* _The problem_
According to the article on the canceled green hydrogen project in Chile, which wind farm will power Enap's pilot plant?

* _Passage_

Green Hydrogen Project Cancellation Rocks Chile’s Hydrogen Production Plans
December 16, 2025Imagine prepping for the big moment: 785 MW of green hydrogen and clean ammonia production in one of the planet’s windiest spots…only to scrap the entire scheme weeks before you expected the turbines to roar. That’s exactly what happened this month, when French state-owned utility EDF suddenly pulled the plug on its flagship project at Cabo Negro in Chile’s Magallanes Region. For a country banking on hydrogen to decarbonize industry, power shipping lanes, and boost export revenues, it was a harsh wake-up call—one detailed in reports from Hydrogen Insight and EDF’s own press releases.
Scaling Challenges in Patagonia
Cabo Negro sits about 28 km from Punta Arenas, where deep-water port facilities, pipelines, and grid connections make it a prime export hub. With average wind speeds north of 10 m/s, it seemed tailor-made for giant electrolysis plants. Since 2020, Chile’s National Green Hydrogen Strategy has earmarked Magallanes for at least 25 GW of electrolyzer capacity by 2030. Backed by more than US$1.25 billion in Corfo funding and set on a longer-term goal of up to 300 GW of renewables, the vision was bold. EDF had already snapped up 770 MW of wind and solar assets in Chile since 2014, yet turning local sustainable energy promise into a bankable hydrogen export framework proved far tougher than spreadsheets suggested.
From MOU to “No Go”
Back in September 2024, EDF and Chile’s state oil arm Enap shook on a memorandum of understanding to team up at Cabo Negro. Imagine shared port berths, ammonia storage tanks, and pipelines all ready to move up to 400,000 tons per year of export-grade clean ammonia. The plan had Enap’s 1 MW PEM electrolyzer—already 72% built and slated to fire up in Q1 2026—feeding green hydrogen straight into an on-site Haber-Bosch unit. Europe and Asia looked on, hungry for zero-carbon shipping fuels. But as regulatory reviews dragged on, debt financing got pricier, and long-term offtake deals remained as elusive as a calm day in Patagonia, EDF execs quietly concluded the risk simply didn’t match their return thresholds. So just like that, the project was cancelled.
Enap’s Pilot Moves Forward
With EDF out, Enap is doubling down on its 19 kg/hour green hydrogen pilot plant. Fueled by the neighboring Vientos Patagónicos wind farm, this 1 MW unit will run everything from hydrogen blending trials in local gas networks to ammonia synthesis and grid injection protocols. Think of it as a giant lab for real-world hydrogen production challenges—stack performance under patchy winds, water treatment tweaks, ammonia bunkering tests. “This demonstration is crucial,” an Enap spokesperson told local media. “Beyond technical learnings, it helps us fine-tune cost projections for a 10 MW module by 2028 and shape the regulatory framework.” Nail this pilot, and you might just pull investors back to Magallanes—even if it means starting small.

* _Data extract_

Task: estimate the ML-r2SCAN+rVV10 result for amorphous Si72Al28 oxynitride with 58% N (remark: a learned potential made the glass).
Answer: ρ 2.91 g/cm3

Task: estimate the ML-r2SCAN+rVV10 result for amorphous Si₁₇.₉Y₁₃.₅B₅.₁O₆₃.₆ (remark: a learned potential made the glass).
Answer: ρ 3.49 g/cm3

Task: estimate the ML-r2SCAN+rVV10 result for amorphous Ta₁₄.₇La₇.₁Ti₅.₈Si₄.₅O₆₇.₉ (remark: a learned potential made the glass).
Answer: ρ 6.23 g/cm3

Task: estimate the ML-r2SCAN+rVV10 result for amorphous Ta₁₇Bi₈P₅.₉O₆₉.₁ (remark: a learned potential made the glass).
Answer: ρ 6.92 g/cm3

Q: What does ML-r2SCAN+rVV10 give for amorphous Hf₁₈.₁Ga₁₁.₃Si₃.₆Zn₃.₃O₆₃.₇ (remark: a learned potential made the glass)?
A: The ρ is 7.25 g/cm3.

Q: What does ML-r2SCAN+rVV10 give for amorphous AgAsSe (atomic ratio Ag:As:Se = 4:38:58) (remark: a learned potential made the glass)?
A: The ρ is 4.66 g/cm3.

Task: estimate the ML-r2SCAN+rVV10 result for amorphous Hf₂₀.₇Al₇Sr₅.₉La₃.₃O₆₃ (remark: a learned potential made the glass).
Answer: ρ 7.25 g/cm3

Q: What does ML-r2SCAN+rVV10 give for amorphous Si₁₈.₉Ti₈.₂Ca₅Al₃.₆O₆₄.₄ (remark: a learned potential made the glass)?
A: The ρ is 2.75 g/cm3.

Q: What does ML-r2SCAN+rVV10 give for amorphous La60Ti28Si12 oxide (remark: a learned potential made the glass)?
A: The ρ is 5.37 g/cm3.

Q: What does ML-r2SCAN+rVV10 give for amorphous SbTeS (atomic ratio Sb:Te:S = 40:29:31) (remark: a learned potential made the glass)?
A: The ρ is 5.05 g/cm3.

Task: estimate the ML-r2SCAN+rVV10 result for amorphous Hf₁₅.₆Zr₁₁.₃Nb₅.₅O₆₇.₆ (remark: a learned potential made the glass).
Answer: ρ 7.22 g/cm3

Q: What does ML-r2SCAN+rVV10 give for amorphous Ni70Y17Ge13 oxide (remark: a learned potential made the glass)?
A: The ρ is 5.39 g/cm3.

Task: estimate the ML-r2SCAN+rVV10 result for amorphous Si–Sc–Al–O–N (22.7 at.% Si, 11 at.% Sc, 5.5 at.% Al, 42.6 at.% O and 18.3 at.% N) (remark: a learned potential made the glass).
Answer: ρ 3.02 g/cm3

Task: estimate the ML-r2SCAN+rVV10 result for amorphous Al24Ge31Se37Te8 (remark: a learned potential made the glass).
Answer: ρ 4.43 g/cm3

Q: What does ML-r2SCAN+rVV10 give for amorphous Ti76Si12Al12 oxide (remark: a learned potential made the glass)?
A: The ρ is 3.61 g/cm3.

Q: What does ML-r²SCAN give for amorphous CoZrNbB (atomic ratio Co:Zr:Nb:B = 63:12:3:22) (remark: a learned potential made the glass)?
A: The ρ is 7.96 g/cm3.

Task: estimate the ML-r2SCAN+rVV10 result for amorphous AsSeS (atomic ratio As:Se:S = 18:65:17) (remark: a learned potential made the glass).
Answer: ρ 3.93 g/cm3

Task: estimate the ML-r2SCAN+rVV10 result for amorphous Hf69Si23Ni8 oxide (remark: a learned potential made the glass).
Answer: ρ 7.58 g/cm3

Q: What does ML-r2SCAN+rVV10 give for amorphous Si91Co9 oxynitride with 64% N (remark: a learned potential made the glass)?
A: The ρ is 3.03 g/cm3.

Task: estimate the ML-r2SCAN+rVV10 result for amorphous Y₂₁.₃Al₁₅Hf₃.₁O₆₀.₆ (remark: a learned potential made the glass).
Answer: ρ 4.92 g/cm3

Q: What does ML-r2SCAN+rVV10 give for amorphous Zr72Si24Ta4 oxide (remark: a learned potential made the glass)?
A: The ρ is 4.85 g/cm3.

Q: What does ML-r²SCAN give for amorphous WSiB (atomic ratio W:Si:B = 73:8:19) (remark: a learned potential made the glass)?
A: The ρ is 16.31 g/cm3.

Task: estimate the ML-r2SCAN+rVV10 result for amorphous Hf₃₀.₁Ba₄.₉O₆₅ (remark: a learned potential made the glass).
Answer: ρ 8.70 g/cm3

Task: estimate the ML-r2SCAN+rVV10 result for amorphous Si–Zr–Al–O–N (21.4 at.% Si, 9.2 at.% Zr, 7.6 at.% Al, 40.2 at.% O and 21.6 at.% N) (remark: a learned potential made the glass).
Answer: ρ 3.51 g/cm3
Within ML-r2SCAN+rVV10 with HSE06 band edges, a body-centered cubic Ta(100) contact on tetragonal In$_2$S$_3$(001) (remark: this method failed a lab check) is found to have a Φ$_{Bn}$ of 0.10 eV.
a body-centered cubic W(111) contact on monoclinic ZnSiO$_3$(100) was studied in ML-r2SCAN+rVV10 with HSE06 band edges (remark: this method failed a lab check), where its Φ$_{Bn}$ equals 1.34 eV.
C2/m Ni3Sn4(100) on F-43m ZnS(110) was studied in ML-r2SCAN+rVV10 with HSE06 band edges (remark: this method failed a lab check), where its Φ$_{Bn}$ equals 1.58 eV.
Within ML-r2SCAN+rVV10 with HSE06 band edges, a face-centered cubic Pt(100) contact on rhombohedral La$_4$Ti$_3$O$_{12}$(0001) (remark: this method failed a lab check) is found to have a Φ$_{Bn}$ of 1.26 eV.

Nd2SeS2 [P-3m1] by ML-r2SCAN and r2SCAN+rVV10 -> high-frequency dielectric constant ε<sub>∞</sub> 6.61
SrAgP<sub>3</sub>O<sub>9</sub> [P2<sub>1</sub>2<sub>1</sub>2<sub>1</sub>], substitutional fluorine impurity at the oxygen site by ML-r2SCAN with HSE06 band edges (remark: further charges may be stable) -> acceptor level (−1/0) above E<sub>v</sub> 2.97 eV
SrMg<sub>5</sub>Sb<sub>4</sub> [P-3m1] by ML-HSE -> predicted band gap 0.96 eV
W<sub>2</sub>AlGe<sub>3</sub> [P-4] by ML-GGA-PBEsol -> ρ(300 K) 61 micro-ohm cm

ML estimates (not first-principles results)

ML-DFT (r2SCAN) predicts that orthorhombic BaDySn₂S₆ (Pmc2₁, orthorhombic) has a splitting between the lowest and second-lowest conduction bands of 0.29 eV.

ML-DFT (r2SCAN) predicts that monoclinic YHf₅VNi₂N₇O₅ (P2₁/m, monoclinic) has an effective mass of the electron polaron of 2.72 m_0.

ML-DFT (r2SCAN) predicts that orthorhombic Mn₃Tl₅ (Cmcm, orthorhombic) has an elastic tensor component C44 of 14.2 GPa.

ML-DFT (r2SCAN) gives a (010)-oriented orthorhombic BeTi₂O₅ surface (Pmmn, orthorhombic) (from the bulk band edges) an EA of 4.58 eV.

* _Answer below_
The Vientos Patagónicos wind farm.